That will help us whittle down the list of possible contenders and we’re going to start our analysis of them with the world number one, Jason Day (13/2). With seven victories from his last 18 starts, including his first major at last August’s US PGA Championship and the Players’ Championship last month, the world number one is a justifiable favourite to cement his status as the world’s top player. The Australian has a stellar record in this event with his form-line reading a highly impressive 2-T59-T2-T4-T9 in just five starts.
Oakmont’s lightning quick greens will kill off many a challenge but Day’s skill with the short stick surely means his bid for the trophy won’t crumble there. Day’s length off the tee will give him an advantage but his only weakness, a sometimes lack of accuracy off the tee, could be what scuppers his chances. Oakmont’s narrow fairways and penal rough will pose an issue for Day if he is wayward but if he keeps it relatively straight then he could be the man to beat.
Second in the betting is Rory McIlroy (7/1), who comes into this event in fine form, his commanding win at the Irish Open and fourth place at the Memorial – which saw him produce some cracking putting stats – meaning he merits serious contention. Despite winning by eight shots at a rain-soaked Congressional in 2011, the Northern Irishman has a poor record at the US Open, with his form-line reading T10-CUT-1-CUT-T41-T23-T9.
The US Open, and particularly this staging at Oakmont, will be won by the player who shows the most patience and grinds out a good score on the ‘survival’ days and this is not something we yet associate with the 27-year-old. The severity of the greens would also be expected to eventually expose his only real weakness, his putting, but if he drives like he did when winning back-to-back majors in 2014, McIlroy will have such an advantage on this track that he will take some stopping and a nagging feeling that this will be the case persists.
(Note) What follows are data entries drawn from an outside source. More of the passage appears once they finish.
Computed values

* yttrium disilicide in #191, Li_Si center, on 1 of 16 sublattice sites: TM density of states within about 0.4 eV of the Fermi level 0.460 states/eV per atom
* Sr₄Cu₂O₄BrClI₂ in #38: r2SCAN meta-GGA density of states within about 0.4 eV of the Fermi level 0.139 states/eV per atom, energy of mixing from Sr2CuO2ClI and Sr2CuO2BrI in the I4mm structure 1.235 meV/atom
* Hf2S in P63/mmc: AM05 density of states within about 0.4 eV of the Fermi level 0.472 states/eV per atom
* WMo₃ in #10, neutral Nᵢ center, 32-atom host supercell: GGA-PBEsol density of states within about 0.4 eV of the Fermi level 0.646 states/eV per atom
* In3AlAs4 in R-3m, neutral As vacancy (next to 3 Al and 3 In), 32-atom cell: HSE06 hybrid DFT (remark: doubtful) density of states within about 0.4 eV of the Fermi level 0.309 states/eV per atom
* ZrTiTa₂N₄ in #25, neutral v_N center (next to 3 Ta, 1 Ti and 2 Zr), 32-atom host supercell: HSE06 hybrid DFT density of states within about 0.4 eV of the Fermi level 0.280 states/eV per atom
* Ca₃Ir₂Si₄ in #12, neutral Ir_Ca center (15-fold site), 27-atom host supercell: GGA-PBEsol density of states within about 0.4 eV of the Fermi level 0.416 states/eV per atom
* CrCo₃ in #221, Nb_Cr center, on 1 of 8 sublattice sites: GGA-PBEsol (remark: doubtful) density of states within about 0.4 eV of the Fermi level 1.247 states/eV per atom, net spin moment of the cell 2.033 μB, largest spin moment on one atom 1.035 μB
* copper monoxide in #131, Ge_Cu center, on 1 of 16 sublattice sites: GGA-PBEsol density of states within about 0.4 eV of the Fermi level 0.580 states/eV per atom
* Pd₅Ag₂Au in #65: OFR2 density of states within about 0.4 eV of the Fermi level 0.907 states/eV per atom
* Ni6In2N in P4/mmm: MS-PBEl density of states within about 0.4 eV of the Fermi level 0.733 states/eV per atom
* Hf₂Ti₂Al₃ in #65, neutral v_Al center, 28-atom host supercell: r2SCAN meta-GGA density of states within about 0.4 eV of the Fermi level 0.617 states/eV per atom
* Ag₃In₄Sn in #156, neutral Nᵢ center, 32-atom host supercell: r2SCAN meta-GGA (remark: doubtful) density of states within about 0.4 eV of the Fermi level 0.354 states/eV per atom
* ScMnCo₂C in #10, neutral v_Sc center, 30-atom host supercell: HISS density of states within about 0.4 eV of the Fermi level 0.242 states/eV per atom, spin polarisation near the Fermi level 23.24 %, net spin moment of the cell 34.52 μB, largest spin moment on one atom 3.315 μB
* Si₁₁C in #115: vdW-DF3-opt2 density of states within about 0.4 eV of the Fermi level 0.062 states/eV per atom
* Hf₆NS in #163, neutral Krᵢ center, 32-atom host supercell: GGA-PBEsol density of states within about 0.4 eV of the Fermi level 0.508 states/eV per atom
* Ta₃Nb₅N₈ in #187: AM05 density of states within about 0.4 eV of the Fermi level 0.208 states/eV per atom
* BaAu₂SnSb in #119: HSE06 hybrid DFT density of states within about 0.4 eV of the Fermi level 0.340 states/eV per atom
* Sc₃Ru₂Pt in #164: HSE06 hybrid DFT density of states within about 0.4 eV of the Fermi level 0.333 states/eV per atom
* Ti8Al2CN5 in P-3m1, Ga substituting for Al, 25% Ga: HSE06 hybrid DFT density of states within about 0.4 eV of the Fermi level 0.229 states/eV per atom
* Ge₂Si₃C₂ in #8: GFN1-xTB (tight binding) density of states within about 0.4 eV of the Fermi level 0.151 states/eV per atom
* cobalt digermanide in #225: GGA-PBEsol density of states within about 0.4 eV of the Fermi level 0.483 states/eV per atom
* dihafnium silicide in #140, Pd_Si center, 25% Pd doping: HSE06 hybrid DFT density of states within about 0.4 eV of the Fermi level 0.509 states/eV per atom
* FeNiZn₂ in #99, neutral v_Fe center, 32-atom host supercell: r2SCAN meta-GGA density of states within about 0.4 eV of the Fermi level 0.468 states/eV per atom, spin polarisation near the Fermi level -36.90 %, net spin moment of the cell 23.67 μB, largest spin moment on one atom 3.015 μB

First-principles data

SnCdSSe, sheet by HSE06 -> calculated bandgap energy 1.04 eV
Ge2GaSbTe5 (Cm) by AM05 -> calculated bandgap energy 0.16 eV
InGa3P4 (P3m1) by GW (G0W0@PBE) -> calculated bandgap energy 1.63 eV
cubic Si3N4, (110)-plane biaxial strain: -1.6% by HSE06@PBE -> calculated bandgap energy 4.57 eV; vs expt.: unstrained Si3N4 (Fd-3m): band gap 5.05 eV
B2NP (P3m1), +3% uniaxial strain along [0001], other dimensions held by WC -> calculated bandgap energy 0.23 eV
YAl4N5 (R-3m) by GGA-PBE -> calculated bandgap energy 0.43 eV
WZrS4 (P-6m2), (0001)-plane biaxial strain: -1.5% by GFN1-xTB (tight binding) (remark: doubtful: it relaxed to a cell whose proportions differ from the given one's by over 8%) -> calculated bandgap energy 0.00 eV
Mg3SeTe2 (Imm2) by HSE06+D3(BJ) -> calculated bandgap energy 3.00 eV
YTaAg3Ga3 (P-4m2), (110)-plane biaxial strain: +1.5% by GGA-PBEsol -> calculated bandgap energy 0.00 eV
ordered Ga0.25In0.75Sb (Amm2), [010] axis strained uniaxially by +3.6% by GGA-PBEsol -> calculated bandgap energy 0.00 eV
ordered Sn0.5Si0.25Ge0.25O2 (Pmmm), (001)-plane biaxial strain: -1% by HSE06@PBE -> calculated bandgap energy 3.08 eV
HfO2 (Pa-3) by HSE06 -> calculated bandgap energy 5.56 eV; vs expt.: HfO2 (phase not stated): band gap 5.68 eV (approximate value)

formula	symmetry	theory	crystallographic density Dx [g/cc]	energy above the convex hull of competing phases [meV atom⁻¹]	crystal binding energy relative to isolated atoms [eV atom⁻¹]	total DOS at the Fermi energy [per eV per atom]
zirconium sulfide (Zr6S)	F222, #22	r2SCAN	6.34	53	5.79	0.98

Defending champion Jordan Spieth (9/1) completes the so-called ‘Big Three’ and like the other two, he will fancy his chances of finishing top of the pile. Considering his back-nine meltdown at Augusta which saw him blow his opportunity of clinching back-to-back green jackets, the fact that many will tip the Texan to triumph on Sunday pays testimony to his mental toughness and ability to get around any course in a low score.
The 22-year-old almost blew his chances with a double bogey on 17 at Chambers Bay before his birdie on the par-five 18 ensured he won by a single stroke after Dustin Johnson’s final green disaster. While Spieth’s genius putting should see him handle Oakmont’s lightning quick greens as well as anyone, his relative shortness off the tee could mean he is firing in lower-numbered clubs than his rivals and these greens really leave little room for error. His win at the Dean & DeLuca Invitational three weeks ago however, showed he has bounced back well after Augusta and he can’t be ruled out here.
The next rung of contenders features Dustin Johnson (16/1), Justin Rose (25/1), Rickie Fowler (25/1), Adam Scott (28/1), Henrik Stenson (28/1) and Phil Mickelson (28/1). While I would like nothing more than to see Lefty complete his personal major grand slam, and despite his six runners-up here and a second place finish last weekend, his missed cuts at The Players’ and The Masters this campaign tell me more about his chances here and Oakmont will be too tough a test for the man who turns 46 on Thursday.
When one tots up the number of times Dusty has blown big tournaments at the death – including at last year’s edition when this column tipped him to win – his 16/1 price doesn’t appear too generous while we are happy to rule Stenson out who was only one top-five at the US Open in nine visits, including a missed cut at Oakmont in 2007.
Fowler’s three missed cut in his last five tournaments, including at Augusta and at Sawgrass, would hint he is not in the form to tackle this course head-on. However, it would be foolish to dismiss Scott and Rose without long consideration. The former has earned consecutive top-10s at this event and has been building – a 55th place finish at the Dean & DeLuca aside – some nice form while 2013 champion Rose’s 10th and 13th at Augusta and The Players’ respectively confirm he has found the knack of producing close to his best golf on the big stage. With two other top-10s in this event, including one at Oakmont in 2007, the Englishman is certainly not without his chances.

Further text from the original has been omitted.